Prince Woos Kristin Scott Thomas on ‘Girls & Boys’
Prince's music was loved the world over, but he also made films that even his most ardent fans struggle to defend. While Purple Rain is universally lauded as the gold standard for a rock film, his subsequent films (both released, and those squirreled away in the legendary vault) left much to be desired from critics and fans, alike.
That is not to say that they don’t have their redeeming qualities. Although Graffiti Bridge is hard to defend, Sign 'O' the Times works because it focuses on the music more than the vignettes. And Under the Cherry Moon deserved a fate far better than it met. Set in the Côte d'Azur in the south of France, the film follows the antics of Christopher Tracy (Prince) and his partner Tricky (Jerome Benton), as they woo (and fleece) the wealthy women of Nice, eventually meeting their match in the lovely Mary Sharon, played by future Academy Award nominee, Kristin Scott Thomas, in her first starring role. While there is an abundance of style over substance in the film, the comedic moments between Prince and Jerome are natural, and hilarious.
In possibly the most memorable scene, Christopher and Tricky meet Mary out for dinner and attempt to expose the sheltered heiress to “their world,” a brilliant bit of set up that introduces “Wrecka Stow” (“If you wanted to buy a Sam Cooke album, where would you go?”) to the universe, and segues into the performance of “Girls & Boys.” Whether a conscious nod, or just joy in repetition, there is even a choreographed dance that plays into the repeated mentions of birds in the verses (not unlike the Time’s “The Bird.”)
Watch the "Wrecka Stow" Scene
PrinceVault has the initial tracking for the song taking place early in July 1985, and notes that Clare Fischer wrote and recorded orchestration for the song at some point in mid-to-late 1985, but that the arrangement was never used. The increased influence of classical music felt elsewhere on Parade is noticeably absent from “Girls & Boys,” possibly attributed to where it’s placed in the film.
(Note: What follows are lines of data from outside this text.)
## HgGa2Se2S2 (C2)
r²SCAN results
density: 5.44 g/cm³
cohesive energy: 3.08 eV/atom

## Zn2TeS (#8)
r²SCAN results
density: 5.08 g/cm³
energy above competing phases: 50 meV/atom
cohesive energy: 2.77 eV/atom

## SrLa8Zr7N16 (#1)
r²SCAN results
density: 7.10 g/cm³
energy above competing phases: 23 meV/atom
cohesive energy: 6.36 eV/atom
states at Fermi level: 0.24 per eV per atom

## YCu2O4 (#15)
r2SCAN+U+rVV10 results
density: 6.17 g/cm³
energy above competing phases: -51 meV/atom

## YSnF7 (#4)
rev-vdW-DF2 results
density: 4.22 g/cm³
energy above competing phases: 8 meV/atom

## ZnGa2GeAs4 (I-42m)
r²SCAN results
density: 5.29 g/cm³
energy above competing phases: 1 meV/atom
cohesive energy: 3.15 eV/atom

## Ba6SrCuSn8O24 (#38)
PBEsol results
density: 6.88 g/cm³
energy above competing phases: 40 meV/atom

## BaSrSn2Se3S (#4)
r²SCAN results
density: 4.82 g/cm³
energy above competing phases: 48 meV/atom
cohesive energy: 4.01 eV/atom

## Cu2VBr5 (#87)
r²SCAN results
density: 5.00 g/cm³
energy above competing phases: 77 meV/atom
states at Fermi level: 0.55 per eV per atom

## CsK2In2AlSe6 (#5)
r2SCAN+rVV10 results
density: 4.21 g/cm³
energy above competing phases: 27 meV/atom
cohesive energy: 3.50 eV/atom

## CsScTe2 (#15)
r²SCAN results
density: 4.02 g/cm³
cohesive energy: 3.71 eV/atom

## Sc2HfC2Bi2 (#166)
r2SCAN+D4 results
density: 8.54 g/cm³
energy above competing phases: 72 meV/atom
states at Fermi level: 0.22 per eV per atom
Crystal  Symmetry  Method  Static permittivity
ordered Sb$_{2}$Se$_{1.5}$S$_{1.5}$  Pmc2$_{1}$, orthorhombic  r2SCAN and r2SCAN+rVV10  80
AgKCO$_{3}$  Pcca, orthorhombic  r2SCAN  6
SrNH  Pnma, orthorhombic  r2SCAN  33
Ga$_{2}$BaGeSe$_{6}$  P1, triclinic  r2SCAN and r2SCAN+rVV10  14
ordered Sr$_{0.2}$Ca$_{0.8}$Se  C2/m, monoclinic  r2SCAN and r2SCAN+rVV10  11
NbAlSrO$_{5}$  C2/c, monoclinic  r2SCAN  67
BiGaSe3  Ama2  r2SCAN and r2SCAN+rVV10  17
Co$_{2}$BaSi$_{2}$O$_{7}$  C2/c, monoclinic  r2SCAN+U and HSE06  9
PtS$_{2}$  R$\bar{3}$m, rhombohedral  r2SCAN and r2SCAN+rVV10  12
TeO$_{3}$  Pnma, orthorhombic  r2SCAN  12
Ba$_{3}$Si$_{2}$P$_{4}$  C2/c, monoclinic  r2SCAN and r2SCAN+rVV10  19
Ga$_{2}$CuAsTe$_{2}$  I$\bar{4}$m2, tetragonal  r2SCAN and r2SCAN+rVV10  14
HgBaO$_{2}$  R$\bar{3}$m, rhombohedral  r2SCAN  8
LiPr$_{2}$C$_{2}$N$_{4}$F$_{3}$  C2/c, monoclinic  r2SCAN  12
In$_{2}$BaTe$_{2}$Se$_{2}$  Cccm, orthorhombic  r2SCAN and r2SCAN+rVV10  11
PbSrSiO$_{4}$  P2$_{1}$2$_{1}$2$_{1}$, orthorhombic  r2SCAN  17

The lean, energetic and funky track, built largely around Eric Leeds’ sax line, finds Prince exactly where he is in the film: trying to convince the object of his affection that they should be together. There’s a significant nod to the influence the film had to the record, with an entire interlude being spoken completely in French, and again with the hook “Vous êtes très belle, mama, girls and boys.”
"Girls & Boys" was released as a single in Europe—with the extended version of “Erotic City” on the b-side—and also ended up on the b-side of the U.S. release of “Anotherloverholenyohead.” That said, “Girls & Boys” was a concert staple since its release, and even appears on both officially released live albums (One Night Alone… and Indigo Nights.)